1 Nov 06, 2006 at 23:35 by Platypus

That’s nice to hear.
Privacy = Piracy :-D

2 Nov 07, 2006 at 00:13 by dude

Whoa, that REALLY good! Hope the same thing will happen in Sweden… naw, of course it wont…

3 Nov 07, 2006 at 06:34 by CJ

HAHA
God I wish I could see the looks on the faces of the dip in charge of the IFP, RIAA, and Dan “the boyscout molester” Glickman right now. – CJ

4 Nov 07, 2006 at 08:06 by yooden

Well, it’s not the Supreme Court (Bundesverfassungsgericht), but the highest appeal court (Bundesgerichtshof). But anyway, good news.

5 Nov 07, 2006 at 14:54 by Kwi

Seems at odds with the new EU terror legislation requiring that ISPs log all internet traffic, and stores these logs for at least 6 months. Perhaps it has yet to be made into German law, in which case… enjoy it while it lasts.

6 Nov 07, 2006 at 16:08 by makko

Privary does not mean piracy.
Those who dowload or share copyright protected material, could benefit from privacy, but compared to the number of all people online, those are by far a minority. Of course, if you ask any Ass. that has the job of protecting the pockets of those who produce such material, they will say spying on all users just to catch the very few who commit piracy acts is normal. But is it really?

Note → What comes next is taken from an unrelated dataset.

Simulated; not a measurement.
{"formula": "SrPd2Ge", "space_group": "Pmmn", "property": "Bader charges", "method": {"name": "r²SCAN, with Bader's analysis of the density", "program": "our DFT code", "known_error": "In our tests on over 100 crystals, our DFT code's and VASP's mean charges of an element differed by 0.01 e in the median, and by about 0.3 e at most, in perchlorates, where our DFT code's match a calculation with all the electrons."}, "notes": ["A Bader charge is not an oxidation state: in a salt it's usually smaller, and in an alloy it also counts how the atoms share the space.", "Our own script averages the atoms' charges, and gives any maximum of the density on a bond between two like atoms of a non-metal or metalloid to those atoms.", "Electrons between the atoms, as in an electride, count as an atom's unless the density has a maximum there."], "values": {"mean_charges_e": {"Sr": 1.42, "Pd": -0.67, "Ge": -0.08}, "mean_basin_volumes_Å3": {"Sr": 20.1, "Pd": 23.1, "Ge": 21.2}}, "structure": {"origin_choice": 2, "cell": {"a": 4.374, "b": 6.926, "c": 5.772}, "sites": [["Sr", "2a", 0.25, 0.25, 0.1373], ["Pd", "4e", 0.25, 0.0538, 0.6287], ["Ge", "2b", 0.25, 0.75, 0.3763]], "relaxed_in": "r²SCAN", "starting_structure": "a calculated one from the Alexandria database"}, "ground_state": {"method": "r²SCAN", "program": "our DFT code", "energy_above_hull_meV_per_atom": 18, "magnetic_order": "none"}, "notes_on_the_results": {"notes": ["The remaining notes are on the crystal's structure and ground state.", "Another structure of this formula, one from Alexandria in space group Pnma, lies 12 meV per atom below the crystal."]}, "run_times": {"this_property": ["Our DFT code, r²SCAN single point with Bader charges (8 atoms, 480 k-points): 51 s on 4 vCPUs (Intel Xeon)."]}}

Why not spying on all those corporations out there in order to track those criminals like the ones behind Enron before ruining the lives of thousands?
Why not track all those companies that do business on remote fiscal paradises so that they win big at the expense of the poor?

It’s all about being greedy. I cannot but salute the decision, and at the same time I can only imagine it will be ruled against it rather sooner than later.

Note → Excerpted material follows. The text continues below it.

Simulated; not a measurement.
{"formula": "Rh4Pt4Sn", "space_group": "I4/mmm", "property": "optical response and colour of a metal", "method": {"name": "r²SCAN", "program": "dft", "known_error": "In our tests on 21 metals, its reflectance near 633 nm missed the measured one by 4 percentage points in the median, but by 19 to 28 in copper, TiN and AuAl₂, and in an earlier test by 38 in VN."}, "notes": ["The spectrum is that of independent particles, without local fields or spin–orbit coupling. The free electrons' damping isn't calculated, but taken as 0.1 eV. The transitions between bands are smeared by 0.1 eV, and their lifetimes, which would smooth peaks and dips, are left out.", "A reflectance is a flat surface's at normal incidence, and the colour is that of its mirror reflection in daylight. They and ε are means over polarisations. The film is free-standing and has that mean ε, and the sunlight is AM1.5G. The sphere is far smaller than the wavelength, and a value for a range is a mean over photon energy.", "The lowest plasmon is taken as the first energy at which ε₁ rises through zero with an ε₂ under 2, or under 5 if that zero is sharp."], "structure": {"cell": {"a": 8.331, "c": 3.888}, "sites": [["Rh", "8h", 0.3342, 0.3342, 0], ["Pt", "8i", 0.3308, 0, 0], ["Sn", "2a", 0, 0, 0]], "relaxed_in": "r²SCAN", "starting_structure": "a calculated one from the Alexandria database"}, "values": {"unscreened_plasma_energy_of_free_electrons_eV": 5.6, "least_unscreened_plasma_energy_over_polarisations_eV": 5.48, "polarisation_of_plasmon_and_onset": "none, as they are those of the mean ε", "lowest_plasmon_eV": null, "interband_onset_eV": null, "reflectance_percent": {"450 nm": 65, "550 nm": 70, "633 nm": 71, "650 nm": 72}, "permittivity_at_633_nm": {"ε1": -16, "ε2": 25}, "interband_ε2": {"0.5 eV": 152, "0.75 eV": 82, "1 eV": 50, "1.25 eV": 35, "1.5 eV": 29, "2 eV": 24, "3 eV": 13, "5 eV": 5.7}, "plasmonic_quality_−ε1/ε2_at_633_nm": 0.65, "colour_CIELAB": {"L*": 87, "a*": -1, "b*": 3, "C*": 3}, "sunlight_absorbed_by_an_opaque_piece_percent": 25, "daylight_through_a_10_nm_film_percent": 17, "width_of_hyperbolic_range_eV": 0.0, "absorption_of_a_small_sphere_in_water_um2_per_um3": {"400 to 700 nm": 12, "700 to 1350 nm": 2.9}, "mean_interband_ε2_from_800_to_2500_nm": 61}, "ground_state": {"method": "r²SCAN", "program": "dft", "energy_above_hull_meV_per_atom": 38, "magnetic_order": "none"}, "notes_on_the_results": {"notes": ["The free electrons' plasma energy is 5.60 eV (5.5 across c and 5.8 along c). The mean ε₁ first rises through zero at 6.25 eV, but with an ε₂ of 4.1 that is too damped to count as a plasmon. With such a loss a zero counts only if its width is under a fifth of its energy, and this one's width is 2.54 eV. The mean ε has no plasmon up to 24 eV.", "The mean ε₂ of the transitions between bands is already over 1 at 0.3 eV, the lowest energy that is looked at, so no onset is given.", "At 633 nm, depending on the polarisation, it reflects 69% across c and 75% along c, a contrast of 6 points.", "The absorption of a small sphere of it in water has no strong, clear peak between 0.5 and 5 eV, but rises to 93 μm² per μm³ by 5 eV. The sphere's plasmon needs ε₁ near −3.5 and a small ε₂.", "From 7.06 eV to 7.44 eV, ε₁ is negative for one polarisation and positive for another, and that is the widest of several such stretches. But to count as hyperbolic it has to be larger in size than ε₂ in both, and no such range is 0.05 eV wide. Within that stretch it comes nearest at 7.20 eV, where ε is −0.09 + 5.0i across c and 0.18 + 4.7i along c."]}, "run_times": {"this_property": ["r²SCAN single point with independent-particle optics (9 atoms, 648 k-points, 164 bands, k·p interpolation between the k-points): 1.7 min on 4 vCPUs (AMD EPYC)."]}}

7 Nov 07, 2006 at 16:27 by Panos

I’m not involved in piracy or anything else against the law. But PRIVACY is my RIGHT. So does anyone knows how this think work around the other EU countries? If I’m sure such high court rullings can be take effect or be able to used as examples inside EU.

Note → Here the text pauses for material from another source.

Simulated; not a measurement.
{"formula": "SrCaMn2O6", "space_group": "Cmmm", "property": "band gap", "method": {"name": "HSE06, without phonons or spin–orbit coupling", "program": "dft", "known_error": "In our tests on 44 magnetic insulators of 3d metals, HSE06 missed the measured gap, mostly an edge of absorption, by 0.7 eV on average, and was usually too wide."}, "notes": ["Whether the gap is direct is judged in the zone of the magnetic cell, which is twice as large as the crystal's primitive cell and folds its bands.", "The remaining notes are on the crystal's structure and ground state.", "r²SCAN+U can choose the wrong magnetic order, or give one to a crystal that really has none."], "caution": "The crystal's structure or ground state is in some doubt; see the notes after the results.", "structure": {"cell": {"a": 7.449, "b": 7.539, "c": 3.798}, "sites": [["Sr", "2a", 0, 0, 0], ["Ca", "2b", 0.5, 0, 0], ["Mn", "4f", 0.25, 0.25, 0.5], ["O", "4e", 0.25, 0.25, 0], ["O", "4h", 0.2869, 0, 0.5], ["O", "4j", 0, 0.2213, 0.5]], "relaxed_in": "r²SCAN+U (U = 1.7 eV on Mn)", "starting_structure": "a calculated one from the Materials Project"}, "values": {"band_gap_eV": 2.04, "gap_type": "direct", "least_direct_gap_eV": 2.04, "sizes_of_the_largest_moments_within_atomic_spheres_μB": {"Mn": 2.53}}, "ground_state": {"method": "r²SCAN+U", "program": "dft", "energy_above_hull_meV_per_atom": 50, "band_gap_eV": 0.97, "magnetic_order": "antiferromagnetic"}, "notes_on_the_results": {"notes": ["The remaining notes are on the crystal's structure and ground state.", "Another structure of this formula, one from the Materials Project in space group Pmc2_1, lies 9 meV per atom below the crystal."]}, "run_times": {"this_property": ["HSE06 single point (20 atoms, 32 k-points, spin-polarised): 18 s on 16 vCPUs (AMD EPYC)."]}}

8 Nov 07, 2006 at 18:06 by Xenophon

It will be struck down. The RIAA is going to hide behind the anti-terrorism wave and ride it to victory in the near future. Beware.

9 Nov 07, 2006 at 19:51 by Platypus

@makko, nice written.

10 Nov 08, 2006 at 01:18 by yo mom

thats awesome,

i hope other countries follow suit

11 Nov 08, 2006 at 11:29 by japsu

IPaddress and privacy, in my opinion the IPaddresses are not owned by anyone, in that case what is the harm in storing public data/information? for instance for various reason if government/police dept. want to know about the internet user, will be usefull information.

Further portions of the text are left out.